My next book: Working with Cloud-Native Data on Kubernetes
Since the beginning of 2021, I’ve been super-focused on the idea of running databases on Kubernetes, and specifically Cassandra and the K8ssandra open source project. Over the past few months, I’ve formed a strong opinion: we are now at a point as an industry at which stateful workloads are not just “ok” to run on Kubernetes, but we actually need to move aggressively toward running all our cloud workloads on Kubernetes. Standardizing on Kubernetes as a platform will be an accelerator, enabling us to worry less about infrastructure and more about new capabilities.

As you can probably guess from the headline, I’ve already doubled down on this position, but let’s take a step back to see how I got there. My journey can be traced in a few key articles which I’ll summarize below.

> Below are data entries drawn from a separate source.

DFT results

Crystal  Space group  System  Functional  Average volume per atom [A^3/atom]  experiment
rhombohedral MgGeN2  R3m, No. 160  biaxially strained by -0.75% in the (0001) plane  MACE-MPA-0 (machine-learned potential)  12  -
rhombohedral In4GaAl2P7  R3m, No. 160  under an applied pressure of 0.5 GPa  DFT (PBE)  24  -
tetragonal Hg2STe  P4/nmm, No. 129  under an applied pressure of 3 GPa  r2SCAN meta-GGA  24  -
trigonal ZnSiN2  P3m1, No. 156  -  WC  10  -
orthorhombic SiGe7  Amm2, No. 38  +2% strain applied along the [010] axis  GFN1-xTB (tight binding)  24  -
MgZn3O4  P3m1  at 3 GPa  rigid-ion Morse (force field)  11  -
wurtzite ZnSe  -  -  DFT (PBEsol)  22  volume 22.39 Å³/atom (diffraction)
CdSn2Se2Te  C2  -  rev-vdW-DF2  29  -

First-principles data

- gas-phase dissociation ZnEt(SiMe3)⁺ → Zn(SiMe3) + C2H5⁺: ωB97M-V//ωB97X-D3(BJ) (remark: not checked against measurements) dissociation energy at 0 K 3.23 eV
- gas-phase dissociation GaH2(OiPr)⁻ → GaH2 + OiPr⁻: ωB97M-V//ωB97X-D3(BJ) (remark: not checked against measurements) dissociation energy at 0 K 2.55 eV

DFT results

compound  symmetry  case  method  remark  result  experiment
orthorhombic AsGePZn  No. 24  -  PBEsol  -  ΔEf -0.16 eV/atom  -
hexagonal diamond (C)  -  (0001) slab, 6.2-Å-thick slab passivated with hydrogen  LAK  -  EA 0.63 eV  -
(0001) corundum-type In₂O₃ surface  No. 167  4.8-Å-thick slab  PBE+D3(BJ)  -  EA 4.29 eV  In2O3 (Ia-3): electron affinity 4.5 eV
monoclinic NbO₈TaY₂  No. 5  neutral O interstitial, 24-atom host supercell  HSE03  -  theoretical maximum gap around the Fermi energy 4.536 eV; theoretical HOMO-LUMO gap 4.536 eV  -
Ba4HgCdSn2  R-3m  -  r²SCAN+rVV10  doubtful  G_Hill 13.82 GPa; Young's modulus (Voigt–Reuss–Hill average) 35.69 GPa; C11 51.99 GPa; C12 19.12 GPa; C13 14.21 GPa; C33 57.54 GPa  -
(100) orthorhombic Al₃CoRu₂ surface  No. 65  8.3-Å-thick slab  PBE  doubtful: it includes the strain energy of another functional's geometry  surface energy σ 2.24 J/m^2  -
rhombohedral MoTa₂W₂  No. 160  -  PBEsol  -  lattice parameter along the a axis 4.518 Å; c lattice constant 13.79 Å  -
(110) zinc-blende CdSe surface  No. 216  6.5-Å-thick slab  PBEsol  -  surface energy σ 0.37 J/m^2  -
rhombohedral AlCInTe  No. 160  neutral Te monovacancy, 28-atom host supercell, chemical potentials taken from the elemental phases  vdW-DF2  doubtful: it includes the strain energy of another functional's geometry  E_f -2.75 eV  -
(010) monoclinic NbO₄Y surface  No. 13  10.8-Å-thick slab  PBE  doubtful: it includes the strain energy of another functional's geometry  surface energy σ 1.17 J/m^2  -
TaSi2  P3212  Al substituting for Si, 1 in 18  r2SCAN  -  substitution energy 0.03 eV  -
(100) orthorhombic Al₅As₄P surface  No. 44  8.0-Å-thick slab  PET-OMat-S (machine-learned potential)  -  surface energy σ 0.73 J/m^2  -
Formula	Space group	Method	Mass density [g/cc]	Energy relative to competing phases [meV atom⁻¹]	Cohesive energy per atom [eV per atom]
trigonal OsTlO$_{3}$	P$\bar{3}$1c, No. 163	r2SCAN	8.51	23	4.79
Calculated properties

Compound, Space group, Functional, Remark, ΔH_mix relative to GaN (F-43m) and FeN (F-43m) [meV/atom]
FeGaN₂, P-4m2, RPA@r2SCAN, doubtful: the cell and its end members may not have kept one structure, 322.4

Calculated properties

Calculations on β-pyrochlore KOs2O6 with vdW-DF-cx yield a m_spin(Os) of 0.00 μ_B. With DFT-PBEsol, we obtain for delafossite CuCrO2 (remark: the highest polar mode's) a long-wavelength transverse optical (TO) phonon frequency of 688 cm^-1. With r²SCAN+D3, we obtain for delta-Y2S3 in P21/m, monoclinic a length of lattice vector a of 10.160 angstrom, a cell parameter along the b axis of 4.011 angstrom, a cell parameter along the c axis of 17.544 angstrom and a lattice parameter β of 98.64 degrees. Calculations on orthorhombic Sb2S3 with OFR2 yield a P-wave velocity of 3.12 km s⁻¹, a transverse sound velocity of 1.80 km s⁻¹ and a ΘD of 194 K. Measurements on it find a Debye temperature of 310 K (orthorhombic).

Cassandra on Kubernetes? Skeptic to Convert
Chris Bradford’s A Case for Databases on Kubernetes from a Former Skeptic is a great description of his evolving perspective on running databases first in containers, and then orchestrating those containers in Kubernetes. Over time, his point of view changed from “no way!” to “yes, definitely!”
This mirrors my own path: when I wrote the 2nd edition of Cassandra: The Definitive Guide in 2015, I echoed the prevailing wisdom of the Cassandra community at the time regarding deploying Cassandra in Docker — “don’t try this in production”. By the time I was working on the 3rd edition in early 2020, I was ready to say “OK” to Cassandra in Docker, but the operators for managing clusters at scale in K8s weren’t yet mature.
Combining efforts on a unified Cassandra Operator
Speaking of operator maturity, the Cassandra community took a major step forward by taking the best ideas and code from several parallel Kubernetes operator projects, as Rahul Singh shared in his article for Container Journal. This unified effort was a precursor to more collaboration to come.
Building a full production data layer
As the operator development was maturing, John Sanda and others started talking about bringing together the best Cassandra tooling alongside cass-operator to produce a production-grade distribution of Cassandra known as K8ssandra. At this point, I was fully committed, and helped explain the rationale for this project in my post Why K8ssandra?
Joining a community of communities
Around this time my horizons began to broaden as I was exposed to a broader ecosystem of people and organizations working toward this common goal of stateful workloads on Kubernetes. I started participating in the Data on Kubernetes Community and was pleasantly surprised to discover it had already been running for months. You can read about the vision for the DoKC in A Call for Collaboration: Announcing the Data On Kubernetes Community.
Defining cloud-native for databases
The conversations in the DoKC got me thinking about what it meant for a database to be “cloud-native” — that is, to truly embody the characteristics required to maximize the advantages of the cloud. Further discussions with Cedrick Lunven led to a couple of posts. In the The Search for a Cloud-Native Database we proposed some definitions for cloud-native data concepts, and then built on those definitions in A Maturity Model for Cloud-Native Databases to discuss steps along the path to becoming fully cloud-native.
A Line in the Sand
Ultimately, the time came for me to admit I was “all in” on this idea of databases and other stateful workloads running on Kubernetes. I started noticing that many of the design patterns and principles embodied in K8s were really advantageous for databases seeking this “cloud nativeWhile the headline Why a Cloud-Native Database Must Run on K8s is maybe a bit stronger than I put it in the article, it’s not too much of an exaggeration.
Doubling down on data on K8s
Now, it’s time to put some weight behind my opinions and help push this conversation forward. I’m excited to share that Patrick McFadin and I have contracted with O’Reilly to write a new book which we’re calling “Managing Cloud-Native Data on Kubernetes”.
In this book, we plan to explore how the cloud commodities of compute, networking and storage can be combined to produce new cloud-native infrastructure for databases, streaming, and analytics, enabling new use cases that will drive the next decade of innovation.
How you can help
We are looking for input from the developers, operators, and data professionals that this book is for, so the book outline is available on GitHub so that you can see what will be included. Are we missing key topics? Just submit an issue or pull request.
We also intend to include several case studies in the book, with inputs from experts in a few key areas, so stay tuned as we develop those opportunities.
While the book isn’t scheduled to publish until next year, look for chapters to start appearing in the second half of 2021.
Thanks for reading this far, and for all your support of communities like Cassandra, K8ssandra and Data on Kubernetes. Take care!